Below are some records. Return exactly the lines from the one containing "potential) | - | 23.4 | - |" through the one containing "DFT-PBEsol | - | 25.6 | - |", both included, and only those.

* Supplied data
===
| Formula | Symmetry | System | Method | Remark | V/N [A^3/atom] | experiment |
|---|---|---|---|---|---|---|
| B4N2AsSb | P-4m2 | - | DFT-PBEsol | - | 10.3 | - |
| dicalcium stannate | I4/mmm | - | DFT-PBEsol | - | 13.7 | Ca2SnO4 (Pbam): volume = 13.02 Å³/atom (diffraction) |
| In3Te4 | R-3m | +3% uniaxial strain along [0001] | HSE06+D3(BJ) | - | 29.6 | - |
| MgMoN2 | P3m1 | ordered P3m1 structure with 25% unlike-atom pairs | DFT-PBEsol | - | 9.8 | MgMoN2 (P63/mmc): volume = 9.68 Å³/atom (298 K, diffraction) |
| Zr2PtNiSi2 | R3m | - | PET-OMat-S (machine-learned potential) | - | 17.7 | - |
| Ta2Nb2AsP7 | P1 | - | PET-OMat-S (machine-learned potential) | - | 16.5 | - |
| CaBPO5 | P3221 | - | DFT (r2SCAN) | - | 10.7 | volume = 10.65 Å³/atom (diffraction) |
| Rb4TeSSe4 | Cm | - | SCAN+rVV10 | - | 33.7 | - |
| Mg4SSe2Te | I-42m | - | DFT (r2SCAN) | - | 26.9 | - |
| vanadium mononitride | I4_1md | - | DFT-PBEsol | - | 8.3 | VN (Fm-3m): volume = 8.79 Å³/atom (diffraction) |
| silver gallium ditelluride | P-4m2 | - | DFT-PBEsol | - | 29.8 | AgGaTe2 (I-42d): volume = 29.51 Å³/atom (diffraction) |
| B2PAs | R3m | biaxial ε_∥ = +2.4%, (10-10) plane | MACE-MPA-0 (machine-learned potential) | - | 13.2 | - |
| Ag2Bi2ZrO4Se2 | I4/mmm | biaxial ε_∥ = +1.5%, (001) plane | PET-OMAD-S (machine-learned potential) | - | 16.4 | - |
| NbCo6Ag5 | Cmmm | - | HISS | doubtful | 15.5 | - |
| C4H20Cl6Ir2O6 | P-1 | biaxial ε_∥ = -0.8%, (001) plane | SevenNet-0+D3(BJ) (machine-learned potential) | - | 11.0 | - |
| Na2PbI4 | Cmmm | - | DFT (r2SCAN) | - | 38.9 | - |
| GaIn2B2P4N | Imm2 | - | PET-MAD-S 1.6 (machine-learned potential) | - | 16.2 | - |
| Pb3Be2S5 | C2/m | - | SevenNet-l3i5 (machine-learned potential) | - | 23.4 | - |
| Sc2Pd2Ge3 | Cmcm | - | DFT (r2SCAN) | - | 17.6 | - |
| Ag2CuPO4 | P1 | uniaxially strained by +0.8% along [001] | BEEF-vdW | - | 13.9 | - |
| Li2MgSnSe4 | I-4 | - | DFT-PBEsol | - | 25.6 | - |
| PbTaNbV2O11 | R3m | - | PET-MAD-S 1.6 (machine-learned potential) | - | 15.3 | - |
| MgHfNbAg | P4mm | - | PET-MAD-S 1.6 (machine-learned potential) | - | 19.3 | - |
| ordered SnS0.25Te0.75 | R3m | - | DFT-PBEsol | - | 30.1 | - |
===
* Response to this exercise
| Pb3Be2S5 | C2/m | - | SevenNet-l3i5 (machine-learned potential) | - | 23.4 | - |
| Sc2Pd2Ge3 | Cmcm | - | DFT (r2SCAN) | - | 17.6 | - |
| Ag2CuPO4 | P1 | uniaxially strained by +0.8% along [001] | BEEF-vdW | - | 13.9 | - |
| Li2MgSnSe4 | I-4 | - | DFT-PBEsol | - | 25.6 | - |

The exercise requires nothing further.